Unix (from Multics) uses a line feed
Windows (from DOS from CP/M) uses a carriage return / line feed pair
Some internet protocols mandate a carriage return / line feed pair
Some systems try to translate one to the other based on what it thinks you are doing (e.g. FTP’s text mode). Thanks Jon Postel!
Unicode adds characters for line ending semantics.
Vestiges of Mac Classic still use bare carriage returns

Much of this is related to the physical control of computer hardware. A carriage return moved the bit holding the paper (a thin sheet of pressed plant or synthetic fibers usually cut into a rectangular shape) back to column one (the horizontal start). A newline moved that paper vertically, to the next line.

Physical typewriters used by typists moved the paper in both dimensions because humans typed sequentially. Maybe you’ve seen it in movies:

There’s a story in Sockets, Shellcode, Porting, and Coding that the Teletype Model 33 had a two-tenths of a second lag to do a carriage return but would lose a character that showed up during that time. The added the line feed character after the carriage return to take up some of that lag time while buffering additional input.

On top of those ideas, stack the various social conventions we’ve added. What is a line in a computer file? Larry Wall has said that he can program anything in one line of Perl given a sufficiently long line. What’s a line from a file mean when we can set the input record separator ($/)? Is a line a division of display, storage, semantics, or something else?

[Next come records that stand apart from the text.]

First-principles data

Formula	Space group	Case	Method	Result
Ti4GeSbN2	P-6m2	-	DFT-r2SCAN	mean Bader atomic volume of titanium 9.6 Å^3; mean Bader atomic volume of germanium 22.2 Å^3; mean Bader atomic volume of antimony 24.9 Å^3; mean Bader atomic volume of nitrogen 12.0 Å^3
scheelite-type NaTcO4	I41/a	-	r²SCAN shifted to the HSE06 gap	threshold energy for direct absorption of 1 per micrometer 4.48 eV; computed absorption onset relative to the band gap 0.27 eV; threshold energy for direct absorption of 10 per micrometer 4.61 eV; optical absorption coefficient for vertical transitions at a wavelength of 589 nm 0.00 per μm; theoretical maximum power conversion efficiency of a 0.5 μm thick solar cell from direct absorption 0.0 %
Sc2ZrP3 (scandium zirconium phosphide)	Pnma	-	DFT-r2SCAN	principal EFG component Vzz at the Zr site -0.68 ×10²¹ V/m²; quadrupole asymmetry parameter for zirconium 0.90; magnitude of the Zr quadrupole coupling constant 2.90 MHz; frequency of the uppermost Zr NQR line 0.779 MHz
Cs2Be2F7 (cesium beryllium fluoride)	C2/m	-	DFT-r2SCAN	cell volume per atom 16.9 A^3/atom
Ca2ZnSb (calcium zinc antimonide)	Amm2	-	r²SCAN+rVV10	reflectance at a wavelength of 450 nm 34 %; reflectance at a wavelength of 550 nm 46 %; reflectance at a wavelength of 633 nm 45 %; reflectance at a wavelength of 650 nm 43 %
SmCuSn intermetallic	P63/mmc	-	DFT-r2SCAN	resistivity–mean free path product along the worst axis 56.7 ×10⁻¹⁶ Ω m²
LaY2ScTe4	P2/m	-	r²SCAN+rVV10	perceptual lightness L* 52; CIE 1976 a* coordinate 20; b* 15; C* (CIELAB color) 25
LaBi2 intermetallic	Cmmm	-	r²SCAN+rVV10	ρ 9.68 g/cm3
Li3DySb2 (lithium dysprosium antimonide)	P-3m1	-	DFT-r2SCAN	principal EFG component Vzz at the Sb site 0.63 ×10²¹ V/m²; quadrupole asymmetry parameter for antimony 0.00; magnitude of the Sb quadrupole coupling constant 8.32 MHz; frequency of the uppermost Sb NQR line 2.49 MHz
Sr2AgSn3 intermetallic	Fmmm	-	DFT-r2SCAN	Sr 4d projected DOS at the Fermi level (states/eV per Sr atom) 0.29; Ag 4d projected DOS at the Fermi level (states/eV per Ag atom) 0.022; Sn 5s projected DOS at the Fermi level (states/eV per Sn atom) 0.017; Sn 5p projected DOS at the Fermi level (states/eV per Sn atom) 0.23
AlRhO2 (aluminum rhodium oxide)	P63/mmc	-	DFT-r2SCAN	Al 3p projected DOS at the Fermi level (states/eV per Al atom) 0.007; Rh 4d projected DOS at the Fermi level (states/eV per Rh atom) 1.59; O 2p projected DOS at the Fermi level (states/eV per O atom) 0.082
HgCd(SeCN)4	I-4	-	DFT-r2SCAN	band gap pressure coefficient -180 meV/GPa; computed dE_g/d ln V 1.09 eV; computed volume deformation potential of the minimum direct band gap 1.89 eV; bulk modulus of elasticity 6.1 GPa
Ra2SnTe2S2	P21/m	-	r²SCAN+rVV10	mean net atomic charge of Ra from Bader analysis 1.51 e; mean net atomic charge of Sn from Bader analysis 1.11 e; mean net atomic charge of Te from Bader analysis -0.90 e; mean net atomic charge of S from Bader analysis -1.17 e
CuAgAu6	P4/mmm	-	DFT-r2SCAN	imaginary part of the interband dielectric function at 3 eV 7.9; imaginary part of the interband dielectric function at 5 eV 4.4
MnNiSb2	P-3m1	121Sb Mössbauer spectrum	DFT-r2SCAN	δ(Sb) relative to InSb 0.00 mm/s; eQV_zz(Sb) -3.91 mm/s; principal EFG component Vzz at the Sb site 8.93 ×10²¹ V/m²; quadrupole asymmetry parameter for antimony 0.00
SrAuZn intermetallic	Pnma	-	DFT-r2SCAN	cell volume per atom 23.7 A^3/atom
MnZnGa2 intermetallic	P4/mmm	-	DFT-r2SCAN	D(EF) 0.22 per eV per atom
Ti5Mn4Al	P4/mmm	-	DFT-r2SCAN	dip position in the reflection spectrum 460 nm; reflectivity at the bottom of the spectral dip 52 %
C14H11ClN2O	P-1	-	r²SCAN+SOC	energy separation of the spin-split valence bands 0.00 meV; spin-splitting parameter α of the valence band 0.00 eV Å; spin-splitting energy ΔE (CB) 0.00 meV; conduction-band spin-splitting coefficient α 0.00 eV Å
C12H18Cl4N2OZn	P-1	-	r²SCAN+rVV10	energy above the hull (EAH) 114 meV atom⁻¹; cohesive energy (E_coh) 4.42 eV/atom; ρ 1.68 g/cm3
Na2MgUS4 (sodium magnesium uranium sulfide)	P2/m	-	DFT-r2SCAN	cell volume per atom 21.7 A^3/atom
La3Ni2Pt7 intermetallic	R-3m	-	DFT-r2SCAN	resistivity–mean free path product along the worst axis 24.2 ×10⁻¹⁶ Ω m²; transport spin polarisation 1 %
AgZn6In intermetallic	Pmm2	-	DFT-r2SCAN	imaginary part of the interband dielectric function at 0.5 eV 88; imaginary part of the interband dielectric function at 0.75 eV 51; imaginary part of the interband dielectric function at 1 eV 40; imaginary part of the interband dielectric function at 1.25 eV 57; imaginary part of the interband dielectric function at 1.5 eV 60; imaginary part of the interband dielectric function at 2 eV 36
ScTa2C2 (scandium tantalum carbide)	C2/c	-	DFT-r2SCAN	mean Bader atomic volume of scandium 10.0 Å^3; mean Bader atomic volume of tantalum 16.0 Å^3; mean Bader atomic volume of carbon 12.9 Å^3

The Unicode standard specifies what it thinks a newline is (Chapter 5 “Implementation Guidelines”, section 8 in The Unicode Standard Version 8.0)

The generic linefeed

You’re just a lowly programmer who doesn’t care about any of this. You merely want to read a document line-by-line without caring about how you know where the end of a line is. Alas, we’re not all the way there because we still can’t put a regex in the input record separator ($/). However, we can recognize where a line “ends” in a big hunk of text we already have.

Perl defines \R as a carriage-return/line-feed pair or vertical whitespace in a non-backtracking subpattern:

(?>\r\n|\v)

You can expand that to this alternation in a non-backtracking subpattern:

(?>
	  \r\n     # carriage return / line feed pair
	| \n       # line feed (LF)
	| \r       # carriage return (CR)
	| \x0b     # vertical tab (VT)
	| \f       # form feed
	| \x85     # next line (NEL)
	| \x2028   # line separator
	| \x2029   # paragraph separator
)

Also see Item 30. Use more precise whitespace character classes., Know your character classes under different semantics, and The vertical tab is part of \s in Perl 5.18.

Here’s a program that inserts a literal \R where Perl thinks there is a generic line ending. To make it easier to read the output, I also replace literal characters such as a newline with literal \n:

use v5.10;

my $string = "New line\ncarriage return\rCRLF\r\nLFCR\n\rvertical tab\x85form feed\flast";

(my $slashR = $string) =~ s/(\R)/$1\\R/g;
say show_escapes( $slashR );

sub show_escapes {
	local $_ = shift;
	s/\n/\\n/g;
	s/\r/\\r/g;
	s/\f/\\f/g;
	s/\x85/\\v/g;
	$_;
	}

You can see where the generic line endings are. Notice that after the LFCR substring, there’s a generic line ending after the \n and another one after the \r. They count separately since on the reverse order, \r\n counts as a unit:

New line\n\Rcarriage return\r\RCRLF\r\n\RLFCR\n\R\r\Rvertical tab\v\Rform feed\f\Rlast

You might use this new feature to replace all line endings with the one that you want:

$text =~ s/\R/\n/g;

Or to split up text:

my @lines = split /\R/, $text;

Things to remember

The \R matches the Unicode notion of a generic newline.
A generic newline is (?>\r\n|\v).
The \R is not a character class shortcut.